Abstract
Screening Articles for Tortured Phrases With a Regular Expressions–Based Detector
Alexandre Clausse,1 Guillaume Cabanac,1,2 Pascal Cuxac,3 Cyril Labbé4
Objective
The Problematic Paper Screener (PPS) features 10 detectors to identify problematic articles in the scientific record.1 The detectors search through metadata, references, or textual contents. The tortured phrases2 detector uses a list of more than 7000 identified suspect expressions (Table 25-1159) to query a database (Dimensions; Digital Science) with approximately 130 million scientific articles.3 The PPS displays the screening results on a public website. In this qualitative study, we introduce an alternative screening algorithm based on regular expressions (regex) and benchmark its effectiveness. Publishers are welcome to use this stand-alone algorithm that does not require a subscription to the database that we used.
Design
As of May 2025, we designed an algorithm that uses regex based on the PPS fingerprints list in the database to capture different forms of tortured phrases, such as “man-made consciousness,” “profound learning AND deep learning,” and “128 pieces”~5’ [128 bits] (ie, a tortured phrase with components in a 5-word sliding window). This approach is independent from search engines, as it matches fingerprints against the textual content of each article, ignoring their metadata, figure and table contents (including captions), and references. We benchmarked this new approach on the Hindawi extensible markup language (XML) corpus, which contains several hundred articles with tortured phrases, focusing on articles published from 2020 to 2022—the period with the most PPS-flagged articles (n = 3400).
Results
The regex-based algorithm flagged 2455 problematic articles, with 1948 also flagged by PPS, yielding a 58% overlap. After removing duplicates, 401 articles flagged by the PPS were missing from the Hindawi XML corpus, amounting to 3371 problematic articles in 139 different journals. The evaluation is ongoing; we analyzed the top 200 results and found 48 false-positive results due to database indexing issues related to special characters and figures and PPS querying issues. We also found 52 false-negative results due to fingerprints list issues and because we excluded figures, tables, and references. Overall, we obtained 100 true-positive results, as both detectors (ie, PPS and regex-based algorithm) extracted expressions on the fingerprints list from the same articles.
Conclusions
The regex-based algorithm yielded results comparable to the current PPS screening process. Other configurations should be tested, including figures, tables, and references in the screening, as tortured phrases can also appear there. We invite publishers to use this regex-based approach to screen incoming manuscripts. We noticed several querying issues with the database that we used, and some fingerprints need to be redesigned. We will investigate further the validation assessment, as there are still 3351 articles to be reassessed. This research could contribute to improving the regex and updating the PPS fingerprints list, while offering detailed feedback and bug reports to the database developer.
References
1. Cabanac G, Labbé C, Magazinov A. The ‘Problematic Paper Screener’ automatically selects suspect publications for post-publication (re)assessment. arXiv. Preprint posted online October 7, 2022. doi:10.48550/arXiv.2210.04895
2. Cabanac G, Labbé C, Magazinov A. Tortured phrases: A dubious writing style emerging in science—evidence of critical issues affecting established journals. arXiv. Preprint posted online July 12, 2021. doi:10.48550/arXiv.2107.06751
3. Herzog C, Hook D, Konkiel S. Bringing down barriers between scientometricians and data. Quantitative Science Studies. 2020;1:387-395. doi:10.1162/qss_a_00020
1Université de Toulouse, IRIT (UMR 5505), Toulouse, France, alexandre.clausse@irit.fr; 2Institut Universitaire de France, Paris, France; 3INIST CNRS, UAR 67, Vandoeuvre-lès-Nancy, France; 4Université Grenoble Alpes, CNRS, Grenoble INP, LIG UMR 5217, Grenoble, France.

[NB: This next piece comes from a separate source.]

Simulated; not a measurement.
{"formula": "NaBaTaSe4", "space_group": "P2_1/m", "property": "Bader charges", "method": {"name": "r²SCAN+rVV10, with Bader's analysis of the density", "program": "our DFT code", "known_error": "In our tests on over 100 crystals, our DFT code's and VASP's mean charges of an element differed by 0.01 e in the median, and by about 0.3 e at most, in perchlorates, where our DFT code's match a calculation with all the electrons."}, "notes": ["Sites are numbered by element in the order of the structure's list, and are given only where an element's atoms differ by 0.05 e or more.", "A Bader charge is not an oxidation state: in a salt it's usually smaller, and in an alloy it also counts how the atoms share the space.", "Our own script averages the atoms' charges, and gives any maximum of the density on a bond between two like atoms of a non-metal or metalloid to those atoms.", "The values leave out spin–orbit coupling.", "The remaining notes are on the crystal's structure and ground state.", "The gap in r²SCAN+rVV10 is typically 20 to 30% too narrow, by our tests."], "values": {"mean_charges_e": {"Na": 0.88, "Ba": 1.49, "Ta": 1.81, "Se": -1.05}, "charges_of_unlike_sites_e": {"Se1": -1.1, "Se2": -1.02, "Se3": -1.03}, "mean_basin_volumes_Å3": {"Na": 10.4, "Ba": 27.9, "Ta": 15.7, "Se": 39.0}}, "structure": {"cell": {"a": 7.032, "b": 7.141, "c": 8.781, "beta": 107.7}, "sites": [["Na", "2e", 0.2322, 0.25, 0.0523], ["Ba", "2e", 0.2584, 0.25, 0.5651], ["Ta", "2e", 0.7776, 0.25, 0.1857], ["Se", "2e", 0.5866, 0.25, 0.3714], ["Se", "2e", 0.5855, 0.25, 0.9132], ["Se", "4f", -0.004, 0.0091, 0.7562]], "relaxed_in": "r²SCAN+rVV10", "starting_structure": "a calculated one from the Alexandria database"}, "ground_state": {"method": "r²SCAN+rVV10", "program": "our DFT code", "energy_above_hull_meV_per_atom": 14, "magnetic_order": "none"}, "run_times": {"this_property": ["Our DFT code, r²SCAN+rVV10 single point with Bader charges (14 atoms, 96 k-points): 19 s on 16 vCPUs (Intel Xeon)."]}}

Conflicts of Interest Disclosures
Guillaume Cabanac is the administrator of the Problematic Paper Screener, a public platform that uses metadata from Digital Science and PubPeer via no-cost agreements. Guillaume Cabanac and Cyril Labbé have been in touch with most of the major publishers and their integrity officers, offering pro bono consulting regarding detection tools to various actors in the field, including Clear Skies, Morressier, River Valley, Signals, and STM.
Funding/Support
Alexandre Clausse, Guillaume Cabanac, and Cyril Labbé received funding from the European Research Council. Guillaume Cabanac received funding from the Institut Universitaire de France.